» WORK INSTRUCTIONS
A. According to the text about the Mars 500 mission, on which island did four people spend 100 days living in cramped confines?
B. List every person whose full name is given in the text about the Mars 500 mission, spelling each name the way it appears there.

» GIVEN PASSAGE
────────────────────

The entire mission cost an estimated $15 million dollars and each crew member was paid $100,000 for their participation, with the exception of China’s Yue Wang, whose compensation wasn’t released by the Chinese government, according to MSNBC.
ESA’s Director General Jean-Jacques Dordain, in Paris, thanked the men with a statement posted online at the ESA website: “I welcome the courage, determination and generosity of these young people who have devoted almost two years of their lives to this project, for the progress of human space exploration.”
The Mars 500 crew’s feat sets the world record for the longest continuous simulation, previously set at 420 days at the same institute in 2000, according to Reuters, but that earlier simulated mission reportedly ended in “drunken disaster,” with organizers having to pull the plug after a crew of different members had too much to drink, erupted into a fistfight and one man attempted to “forcibly kiss” a female member of the crew.
The Mars 500 crew, who were decidedly more laid back, even beat the longest time spent by someone in isolation in actual outer space (that would be Russian cosmonaut Valeri Vladimirovich Polyako, who spent 437 continuous days aboard the Russian space station Mir between 1994 and 1995. Incidentally, his first words upon returning to earth reportedly were “We can fly to Mars.”)
Still, there remains some debate over just how useful the results of the experiment will be in planning an actual human spaceflight to Mars, the technology required for which is still at least a decade away.
Christer Fuglesang, the director of ESA’s human spaceflight division, maintained that the mission was highly realistic in terms of “logistics and communciations,” SPACE.com reported.
Back in 2007, NASA and the Mars Society, a grassroots group that seeks to put humans (where else?) on Mars, had four people spend 100 days living in a cramped confines on Devon Island in Canada, near the Arctic circle, also performing experiments in clunky astronaut-like suits outside in order to simulate a Mars mission.
At the time, Mars Society founder and president Robert Zubrin said that the study was the most valuable yet because it wasn’t “a group in a chamber in isolation in a hangar in Moscow or JSC [Johnson Space Center, Houston, TX], but with an active team out in the field…If the crew is not doing work, the study is of little value.”
The Devon Island station, called the Flashline Mars Arctic Research Station, has seen researchers come and go since 1997, with a team of about 10 researchers spending several months there every summer.
The Mars Society has also regularly hosted an annual volunteer simulation at its Mars Desert Research Station in Utah. The 11th simulation will begin on December 3 and run through May 16, 2012.
We’ve contacted the Mars Society for their response to the conclusion of Mars 500 and will update when we receive a response.
Meanwhile, Russia is also reportedly considering its own, even more realistic simulated Mars mission in zero gravity by having at least two people spend at least 18 months aboard the International Space Station, Russian news agency Itar-Tass reported on Friday (H/T: MSNBC Comsic Log.) But the report also notes that the other 14 member countries of the ISS, namely the U.S., would have to be onboard as well. The earliest that it could happen is 2014, according to the report.
Either way, it’ll be a long time before anyone sets foot on Mars. In the mean time, we’ll have to make do with Mars rovers and robotic probes, the next of which, Russia’s Yinghuo 1 probe, is due to launch for the Martian moon Phobos on November 8. After that comes NASA’s Curiosity rover, set to launch November 25.

────────────────────

» AVAILABLE DATA

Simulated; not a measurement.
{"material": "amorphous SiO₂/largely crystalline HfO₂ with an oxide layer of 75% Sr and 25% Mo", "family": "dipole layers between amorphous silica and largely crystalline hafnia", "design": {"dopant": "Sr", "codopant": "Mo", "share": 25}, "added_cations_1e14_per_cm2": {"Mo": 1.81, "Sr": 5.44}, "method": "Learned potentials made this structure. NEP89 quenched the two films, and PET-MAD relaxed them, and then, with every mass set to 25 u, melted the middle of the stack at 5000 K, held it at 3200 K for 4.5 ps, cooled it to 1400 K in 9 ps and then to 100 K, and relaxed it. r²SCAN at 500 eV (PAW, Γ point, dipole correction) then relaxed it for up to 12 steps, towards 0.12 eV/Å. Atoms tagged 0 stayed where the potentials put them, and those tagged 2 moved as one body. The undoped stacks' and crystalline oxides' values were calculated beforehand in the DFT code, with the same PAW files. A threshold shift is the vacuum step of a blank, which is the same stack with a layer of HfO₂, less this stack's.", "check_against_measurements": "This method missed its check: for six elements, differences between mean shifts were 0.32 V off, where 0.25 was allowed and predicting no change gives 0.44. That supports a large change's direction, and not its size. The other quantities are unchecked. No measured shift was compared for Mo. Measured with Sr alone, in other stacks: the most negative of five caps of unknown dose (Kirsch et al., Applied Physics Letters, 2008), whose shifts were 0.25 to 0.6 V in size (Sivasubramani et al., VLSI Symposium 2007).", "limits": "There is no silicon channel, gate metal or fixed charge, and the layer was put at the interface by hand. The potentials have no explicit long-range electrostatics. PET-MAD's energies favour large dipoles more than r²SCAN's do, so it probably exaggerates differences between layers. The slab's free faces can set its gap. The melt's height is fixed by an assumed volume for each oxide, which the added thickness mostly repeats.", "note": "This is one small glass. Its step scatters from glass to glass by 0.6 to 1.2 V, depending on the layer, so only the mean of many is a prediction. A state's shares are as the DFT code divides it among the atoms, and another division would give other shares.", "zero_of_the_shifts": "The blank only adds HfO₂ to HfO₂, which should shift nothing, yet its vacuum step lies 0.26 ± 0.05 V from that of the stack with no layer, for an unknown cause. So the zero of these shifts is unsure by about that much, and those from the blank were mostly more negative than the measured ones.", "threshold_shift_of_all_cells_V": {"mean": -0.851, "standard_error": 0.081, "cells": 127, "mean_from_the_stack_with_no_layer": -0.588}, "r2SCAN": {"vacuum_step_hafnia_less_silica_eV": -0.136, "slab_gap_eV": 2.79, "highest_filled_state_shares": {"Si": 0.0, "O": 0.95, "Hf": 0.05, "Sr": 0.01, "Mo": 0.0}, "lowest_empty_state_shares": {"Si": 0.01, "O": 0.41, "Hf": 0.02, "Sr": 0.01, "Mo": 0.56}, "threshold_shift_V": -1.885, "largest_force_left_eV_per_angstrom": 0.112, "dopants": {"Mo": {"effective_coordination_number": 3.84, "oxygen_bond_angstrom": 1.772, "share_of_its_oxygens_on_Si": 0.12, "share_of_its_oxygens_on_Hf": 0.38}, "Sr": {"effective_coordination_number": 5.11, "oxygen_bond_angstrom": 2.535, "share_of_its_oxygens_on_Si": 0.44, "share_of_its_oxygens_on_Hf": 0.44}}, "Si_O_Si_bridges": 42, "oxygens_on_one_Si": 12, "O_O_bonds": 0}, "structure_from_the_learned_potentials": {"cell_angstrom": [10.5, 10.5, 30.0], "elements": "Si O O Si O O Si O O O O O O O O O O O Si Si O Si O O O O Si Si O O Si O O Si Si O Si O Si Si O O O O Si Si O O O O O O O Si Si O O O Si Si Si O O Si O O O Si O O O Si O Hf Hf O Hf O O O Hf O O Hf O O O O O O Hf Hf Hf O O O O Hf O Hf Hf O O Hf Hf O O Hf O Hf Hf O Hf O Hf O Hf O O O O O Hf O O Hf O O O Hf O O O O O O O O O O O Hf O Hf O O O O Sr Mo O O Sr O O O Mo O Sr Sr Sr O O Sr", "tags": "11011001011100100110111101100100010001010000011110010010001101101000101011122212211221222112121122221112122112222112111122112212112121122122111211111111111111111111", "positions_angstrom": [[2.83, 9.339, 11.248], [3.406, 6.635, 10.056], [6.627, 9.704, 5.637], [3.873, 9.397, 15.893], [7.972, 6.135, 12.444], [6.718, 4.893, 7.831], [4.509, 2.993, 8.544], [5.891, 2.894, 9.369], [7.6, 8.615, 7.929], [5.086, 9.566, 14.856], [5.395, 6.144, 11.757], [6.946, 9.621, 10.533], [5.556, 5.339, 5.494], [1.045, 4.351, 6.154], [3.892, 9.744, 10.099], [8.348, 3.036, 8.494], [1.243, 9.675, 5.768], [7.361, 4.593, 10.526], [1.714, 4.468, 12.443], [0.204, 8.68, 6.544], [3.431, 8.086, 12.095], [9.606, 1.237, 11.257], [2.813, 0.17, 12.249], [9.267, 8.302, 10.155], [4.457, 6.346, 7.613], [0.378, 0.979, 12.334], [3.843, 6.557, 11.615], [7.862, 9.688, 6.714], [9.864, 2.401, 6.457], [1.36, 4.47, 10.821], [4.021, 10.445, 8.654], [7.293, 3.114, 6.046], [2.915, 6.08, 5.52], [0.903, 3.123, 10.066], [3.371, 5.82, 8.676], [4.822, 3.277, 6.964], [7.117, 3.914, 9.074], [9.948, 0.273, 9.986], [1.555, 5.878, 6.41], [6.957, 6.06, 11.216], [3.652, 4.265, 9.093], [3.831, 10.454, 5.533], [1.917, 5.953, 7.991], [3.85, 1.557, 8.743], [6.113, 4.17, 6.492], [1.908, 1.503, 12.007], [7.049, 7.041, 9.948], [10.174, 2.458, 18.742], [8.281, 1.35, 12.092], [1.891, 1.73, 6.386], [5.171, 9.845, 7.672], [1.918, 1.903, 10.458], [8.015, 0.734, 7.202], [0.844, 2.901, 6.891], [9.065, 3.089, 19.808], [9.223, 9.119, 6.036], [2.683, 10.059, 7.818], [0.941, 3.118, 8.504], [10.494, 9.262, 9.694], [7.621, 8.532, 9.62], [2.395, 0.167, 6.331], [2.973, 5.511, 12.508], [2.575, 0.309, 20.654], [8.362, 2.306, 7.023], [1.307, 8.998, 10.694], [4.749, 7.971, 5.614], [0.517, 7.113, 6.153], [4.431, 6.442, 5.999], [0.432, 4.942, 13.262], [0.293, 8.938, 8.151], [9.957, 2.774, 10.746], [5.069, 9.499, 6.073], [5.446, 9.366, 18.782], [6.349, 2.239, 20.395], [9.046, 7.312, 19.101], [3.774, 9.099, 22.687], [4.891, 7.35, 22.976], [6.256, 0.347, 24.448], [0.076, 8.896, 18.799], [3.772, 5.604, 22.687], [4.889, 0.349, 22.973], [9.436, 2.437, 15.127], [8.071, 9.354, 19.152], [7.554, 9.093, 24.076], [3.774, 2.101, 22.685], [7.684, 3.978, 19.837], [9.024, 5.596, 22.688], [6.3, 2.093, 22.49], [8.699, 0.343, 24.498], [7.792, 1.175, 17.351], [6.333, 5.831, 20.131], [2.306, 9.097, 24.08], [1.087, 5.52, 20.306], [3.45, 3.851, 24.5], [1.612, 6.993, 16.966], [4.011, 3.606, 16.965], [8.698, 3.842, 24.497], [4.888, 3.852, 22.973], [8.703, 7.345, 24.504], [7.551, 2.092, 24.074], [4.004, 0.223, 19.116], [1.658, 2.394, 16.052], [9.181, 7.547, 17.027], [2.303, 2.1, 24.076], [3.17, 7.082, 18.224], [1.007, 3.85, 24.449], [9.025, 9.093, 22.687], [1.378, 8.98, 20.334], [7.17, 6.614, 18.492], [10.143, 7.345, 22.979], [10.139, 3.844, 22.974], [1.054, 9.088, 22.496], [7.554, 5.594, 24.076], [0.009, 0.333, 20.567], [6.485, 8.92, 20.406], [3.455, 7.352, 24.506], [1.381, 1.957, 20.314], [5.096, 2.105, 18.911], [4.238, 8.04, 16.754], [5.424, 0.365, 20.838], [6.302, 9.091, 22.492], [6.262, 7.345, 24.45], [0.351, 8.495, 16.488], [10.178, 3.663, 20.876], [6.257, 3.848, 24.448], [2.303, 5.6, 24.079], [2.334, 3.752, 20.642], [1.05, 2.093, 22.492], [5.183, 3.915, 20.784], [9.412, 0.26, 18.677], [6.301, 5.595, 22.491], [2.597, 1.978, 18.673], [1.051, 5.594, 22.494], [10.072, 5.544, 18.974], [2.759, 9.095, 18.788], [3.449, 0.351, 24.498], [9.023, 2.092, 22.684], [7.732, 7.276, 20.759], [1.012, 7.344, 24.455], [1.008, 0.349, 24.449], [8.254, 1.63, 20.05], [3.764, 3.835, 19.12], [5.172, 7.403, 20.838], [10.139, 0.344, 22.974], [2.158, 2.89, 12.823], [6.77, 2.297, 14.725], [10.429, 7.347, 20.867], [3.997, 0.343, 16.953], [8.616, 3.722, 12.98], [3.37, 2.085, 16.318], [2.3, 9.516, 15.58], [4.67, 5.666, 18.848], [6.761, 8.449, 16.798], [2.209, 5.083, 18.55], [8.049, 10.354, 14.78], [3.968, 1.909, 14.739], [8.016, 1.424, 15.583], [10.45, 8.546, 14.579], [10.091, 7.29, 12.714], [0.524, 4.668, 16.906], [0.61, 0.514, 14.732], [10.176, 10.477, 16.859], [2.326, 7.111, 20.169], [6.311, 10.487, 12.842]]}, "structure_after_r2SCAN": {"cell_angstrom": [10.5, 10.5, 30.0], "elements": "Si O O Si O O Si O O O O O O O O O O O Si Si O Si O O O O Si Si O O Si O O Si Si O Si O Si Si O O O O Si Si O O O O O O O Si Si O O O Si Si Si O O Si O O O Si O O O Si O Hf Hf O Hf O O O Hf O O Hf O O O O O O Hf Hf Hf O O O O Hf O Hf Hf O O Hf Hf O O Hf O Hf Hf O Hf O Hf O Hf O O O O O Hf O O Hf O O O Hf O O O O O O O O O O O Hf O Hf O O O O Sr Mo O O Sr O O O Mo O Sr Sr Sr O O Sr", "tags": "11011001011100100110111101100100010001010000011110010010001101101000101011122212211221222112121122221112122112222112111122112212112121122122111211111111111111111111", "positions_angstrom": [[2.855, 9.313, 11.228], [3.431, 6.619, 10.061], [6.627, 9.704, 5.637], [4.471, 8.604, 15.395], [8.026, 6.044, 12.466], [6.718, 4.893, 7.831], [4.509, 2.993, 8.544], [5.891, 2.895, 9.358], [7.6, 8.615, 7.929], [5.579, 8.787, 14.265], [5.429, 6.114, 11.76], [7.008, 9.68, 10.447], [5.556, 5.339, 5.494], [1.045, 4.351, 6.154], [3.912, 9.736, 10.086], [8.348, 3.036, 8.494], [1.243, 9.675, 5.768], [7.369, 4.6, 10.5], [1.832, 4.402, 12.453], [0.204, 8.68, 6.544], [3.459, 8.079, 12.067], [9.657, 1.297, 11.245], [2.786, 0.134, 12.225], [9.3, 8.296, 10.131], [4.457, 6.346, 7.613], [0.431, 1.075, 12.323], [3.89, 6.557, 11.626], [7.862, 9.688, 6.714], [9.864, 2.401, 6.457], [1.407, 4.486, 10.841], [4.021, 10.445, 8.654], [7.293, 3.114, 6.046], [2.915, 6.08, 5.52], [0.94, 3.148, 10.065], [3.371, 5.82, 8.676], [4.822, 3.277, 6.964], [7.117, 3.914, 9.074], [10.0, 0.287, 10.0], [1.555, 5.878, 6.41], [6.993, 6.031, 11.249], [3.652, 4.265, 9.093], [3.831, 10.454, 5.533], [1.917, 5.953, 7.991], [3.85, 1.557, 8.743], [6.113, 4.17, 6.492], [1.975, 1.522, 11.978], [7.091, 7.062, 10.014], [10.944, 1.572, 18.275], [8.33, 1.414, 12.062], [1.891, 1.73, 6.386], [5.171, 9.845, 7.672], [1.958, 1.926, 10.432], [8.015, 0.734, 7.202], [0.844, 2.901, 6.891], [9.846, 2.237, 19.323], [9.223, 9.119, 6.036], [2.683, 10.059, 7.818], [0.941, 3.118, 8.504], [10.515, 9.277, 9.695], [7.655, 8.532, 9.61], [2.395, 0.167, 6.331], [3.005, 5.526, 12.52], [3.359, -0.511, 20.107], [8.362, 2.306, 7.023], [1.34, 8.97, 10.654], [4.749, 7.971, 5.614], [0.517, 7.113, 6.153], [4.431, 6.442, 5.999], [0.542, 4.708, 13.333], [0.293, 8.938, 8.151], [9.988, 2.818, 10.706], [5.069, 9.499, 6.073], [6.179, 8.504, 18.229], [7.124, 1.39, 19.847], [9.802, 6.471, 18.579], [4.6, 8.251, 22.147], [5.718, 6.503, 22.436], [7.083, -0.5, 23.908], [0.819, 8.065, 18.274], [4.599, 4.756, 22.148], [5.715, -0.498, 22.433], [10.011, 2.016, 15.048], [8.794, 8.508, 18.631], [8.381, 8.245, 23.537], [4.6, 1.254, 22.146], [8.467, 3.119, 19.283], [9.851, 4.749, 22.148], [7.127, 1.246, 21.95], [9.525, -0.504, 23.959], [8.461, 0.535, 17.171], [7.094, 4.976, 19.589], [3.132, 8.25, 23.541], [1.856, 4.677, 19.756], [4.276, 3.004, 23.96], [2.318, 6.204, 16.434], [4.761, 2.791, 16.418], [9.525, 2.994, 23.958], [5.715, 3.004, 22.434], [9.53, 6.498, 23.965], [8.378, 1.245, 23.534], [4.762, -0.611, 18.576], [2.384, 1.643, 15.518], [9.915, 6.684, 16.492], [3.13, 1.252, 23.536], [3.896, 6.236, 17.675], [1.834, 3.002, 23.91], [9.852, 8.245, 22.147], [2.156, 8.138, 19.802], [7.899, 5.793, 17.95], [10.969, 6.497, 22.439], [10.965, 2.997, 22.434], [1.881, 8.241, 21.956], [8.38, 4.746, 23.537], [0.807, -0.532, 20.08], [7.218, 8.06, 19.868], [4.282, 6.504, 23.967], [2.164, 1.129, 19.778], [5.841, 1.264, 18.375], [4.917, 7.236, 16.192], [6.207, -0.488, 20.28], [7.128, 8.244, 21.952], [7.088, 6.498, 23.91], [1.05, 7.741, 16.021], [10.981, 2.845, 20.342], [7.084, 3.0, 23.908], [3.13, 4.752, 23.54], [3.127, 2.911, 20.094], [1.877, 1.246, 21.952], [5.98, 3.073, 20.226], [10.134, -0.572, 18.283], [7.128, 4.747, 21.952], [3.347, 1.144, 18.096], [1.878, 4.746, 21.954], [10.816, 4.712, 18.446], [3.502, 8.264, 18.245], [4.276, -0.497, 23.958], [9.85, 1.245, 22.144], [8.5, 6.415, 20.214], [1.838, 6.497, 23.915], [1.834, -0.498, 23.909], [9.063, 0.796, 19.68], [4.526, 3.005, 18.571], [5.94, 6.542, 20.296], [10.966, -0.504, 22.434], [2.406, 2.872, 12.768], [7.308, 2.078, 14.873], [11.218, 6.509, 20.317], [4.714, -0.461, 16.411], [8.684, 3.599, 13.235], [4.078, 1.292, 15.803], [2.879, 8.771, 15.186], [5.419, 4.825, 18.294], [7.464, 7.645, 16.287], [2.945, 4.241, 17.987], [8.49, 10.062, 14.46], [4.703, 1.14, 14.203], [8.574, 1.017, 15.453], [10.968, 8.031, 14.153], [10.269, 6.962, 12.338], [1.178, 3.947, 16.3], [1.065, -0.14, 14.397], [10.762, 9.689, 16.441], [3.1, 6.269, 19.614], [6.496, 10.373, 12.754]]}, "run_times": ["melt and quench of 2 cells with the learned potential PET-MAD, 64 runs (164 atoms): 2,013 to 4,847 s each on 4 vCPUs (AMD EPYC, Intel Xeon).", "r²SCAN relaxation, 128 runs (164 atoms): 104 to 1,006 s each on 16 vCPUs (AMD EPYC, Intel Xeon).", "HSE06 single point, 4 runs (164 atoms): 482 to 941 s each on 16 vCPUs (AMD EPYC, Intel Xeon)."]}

────────────────────

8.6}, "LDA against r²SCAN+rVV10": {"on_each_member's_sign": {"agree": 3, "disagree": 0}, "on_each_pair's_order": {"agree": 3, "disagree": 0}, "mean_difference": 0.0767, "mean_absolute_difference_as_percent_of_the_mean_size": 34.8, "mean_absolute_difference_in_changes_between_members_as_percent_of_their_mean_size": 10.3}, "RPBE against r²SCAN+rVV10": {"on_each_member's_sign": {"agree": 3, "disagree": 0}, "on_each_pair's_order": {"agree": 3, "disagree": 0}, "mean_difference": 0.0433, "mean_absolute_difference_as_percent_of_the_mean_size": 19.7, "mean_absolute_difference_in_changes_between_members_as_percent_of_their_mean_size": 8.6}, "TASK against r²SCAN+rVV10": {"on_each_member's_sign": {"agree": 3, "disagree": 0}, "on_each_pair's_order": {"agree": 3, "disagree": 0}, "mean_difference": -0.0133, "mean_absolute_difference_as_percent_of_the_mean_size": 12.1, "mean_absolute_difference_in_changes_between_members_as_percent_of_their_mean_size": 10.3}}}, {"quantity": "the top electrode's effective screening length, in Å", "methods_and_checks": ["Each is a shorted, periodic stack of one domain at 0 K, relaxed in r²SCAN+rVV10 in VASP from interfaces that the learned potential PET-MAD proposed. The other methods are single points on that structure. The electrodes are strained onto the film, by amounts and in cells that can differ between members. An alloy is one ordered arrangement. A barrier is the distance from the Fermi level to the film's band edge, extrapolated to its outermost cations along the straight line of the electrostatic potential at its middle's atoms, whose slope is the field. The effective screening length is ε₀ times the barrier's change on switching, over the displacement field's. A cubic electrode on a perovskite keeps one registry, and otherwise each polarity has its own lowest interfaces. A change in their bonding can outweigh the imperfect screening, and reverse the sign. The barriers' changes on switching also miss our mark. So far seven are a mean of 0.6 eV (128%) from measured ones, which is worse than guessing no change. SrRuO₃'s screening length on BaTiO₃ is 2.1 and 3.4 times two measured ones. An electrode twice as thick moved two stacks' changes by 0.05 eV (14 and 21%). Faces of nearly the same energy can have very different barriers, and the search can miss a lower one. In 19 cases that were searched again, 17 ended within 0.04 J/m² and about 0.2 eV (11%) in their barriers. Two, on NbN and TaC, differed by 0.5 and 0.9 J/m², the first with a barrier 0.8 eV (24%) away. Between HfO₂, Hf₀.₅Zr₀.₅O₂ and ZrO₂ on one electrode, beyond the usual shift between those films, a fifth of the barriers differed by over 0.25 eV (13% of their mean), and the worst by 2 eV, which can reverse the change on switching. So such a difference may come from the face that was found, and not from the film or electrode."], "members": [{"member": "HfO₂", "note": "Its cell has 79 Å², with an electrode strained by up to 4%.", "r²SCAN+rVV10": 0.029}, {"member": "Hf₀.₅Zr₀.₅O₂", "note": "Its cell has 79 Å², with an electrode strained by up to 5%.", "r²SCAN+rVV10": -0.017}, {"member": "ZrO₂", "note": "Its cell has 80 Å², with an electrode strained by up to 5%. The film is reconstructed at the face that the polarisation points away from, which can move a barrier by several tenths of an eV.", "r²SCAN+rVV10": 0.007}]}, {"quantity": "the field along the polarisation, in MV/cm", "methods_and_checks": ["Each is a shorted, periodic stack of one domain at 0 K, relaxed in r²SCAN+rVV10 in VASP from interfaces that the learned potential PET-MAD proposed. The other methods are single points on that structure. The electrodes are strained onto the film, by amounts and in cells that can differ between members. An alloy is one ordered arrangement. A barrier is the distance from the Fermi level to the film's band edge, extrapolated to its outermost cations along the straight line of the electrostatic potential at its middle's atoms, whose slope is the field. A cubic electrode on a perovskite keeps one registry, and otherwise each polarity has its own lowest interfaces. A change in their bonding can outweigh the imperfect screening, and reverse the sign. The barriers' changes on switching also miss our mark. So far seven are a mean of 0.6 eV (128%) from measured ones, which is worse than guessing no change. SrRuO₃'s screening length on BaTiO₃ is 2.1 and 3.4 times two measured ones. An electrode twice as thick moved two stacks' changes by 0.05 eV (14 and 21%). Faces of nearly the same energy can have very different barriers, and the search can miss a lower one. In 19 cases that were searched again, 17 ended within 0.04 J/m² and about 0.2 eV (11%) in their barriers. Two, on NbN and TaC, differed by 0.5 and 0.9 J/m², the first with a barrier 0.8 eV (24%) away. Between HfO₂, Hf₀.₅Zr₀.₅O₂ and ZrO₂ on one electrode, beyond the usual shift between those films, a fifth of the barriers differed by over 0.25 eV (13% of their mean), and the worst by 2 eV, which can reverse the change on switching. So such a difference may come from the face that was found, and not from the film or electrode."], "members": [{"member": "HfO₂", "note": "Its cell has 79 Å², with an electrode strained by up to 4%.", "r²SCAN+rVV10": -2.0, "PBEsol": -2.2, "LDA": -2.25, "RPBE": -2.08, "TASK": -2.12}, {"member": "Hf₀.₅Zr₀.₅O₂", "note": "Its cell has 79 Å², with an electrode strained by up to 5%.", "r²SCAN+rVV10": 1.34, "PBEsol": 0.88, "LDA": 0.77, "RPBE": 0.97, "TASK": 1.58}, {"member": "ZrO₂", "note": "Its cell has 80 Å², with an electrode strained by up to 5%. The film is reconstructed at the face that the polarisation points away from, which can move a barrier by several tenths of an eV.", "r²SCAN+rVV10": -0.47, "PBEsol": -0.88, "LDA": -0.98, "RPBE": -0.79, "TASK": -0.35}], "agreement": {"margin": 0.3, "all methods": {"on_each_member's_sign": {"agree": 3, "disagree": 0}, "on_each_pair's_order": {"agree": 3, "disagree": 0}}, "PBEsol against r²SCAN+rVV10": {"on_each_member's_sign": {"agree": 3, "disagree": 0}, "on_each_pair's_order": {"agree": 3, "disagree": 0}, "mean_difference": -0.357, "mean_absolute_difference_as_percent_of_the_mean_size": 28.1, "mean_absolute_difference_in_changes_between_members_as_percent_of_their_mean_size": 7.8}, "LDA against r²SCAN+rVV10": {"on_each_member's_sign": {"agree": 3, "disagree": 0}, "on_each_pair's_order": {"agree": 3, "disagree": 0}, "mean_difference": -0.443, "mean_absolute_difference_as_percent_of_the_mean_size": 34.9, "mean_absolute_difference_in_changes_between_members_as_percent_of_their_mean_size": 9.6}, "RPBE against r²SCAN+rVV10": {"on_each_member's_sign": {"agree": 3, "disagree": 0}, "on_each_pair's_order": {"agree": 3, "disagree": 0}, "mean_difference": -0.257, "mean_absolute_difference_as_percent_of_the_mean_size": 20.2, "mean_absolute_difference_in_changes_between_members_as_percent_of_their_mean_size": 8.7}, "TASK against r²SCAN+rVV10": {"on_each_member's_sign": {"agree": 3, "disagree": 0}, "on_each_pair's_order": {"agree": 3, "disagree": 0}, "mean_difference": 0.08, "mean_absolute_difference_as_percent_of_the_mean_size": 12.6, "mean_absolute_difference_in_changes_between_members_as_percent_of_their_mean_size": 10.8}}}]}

────────────────────

» ANSWERS BY ITEM NUMBER
A. Devon Island in Canada

B. Yue Wang, Jean-Jacques Dordain, Valeri Vladimirovich Polyako, Christer Fuglesang, Robert Zubrin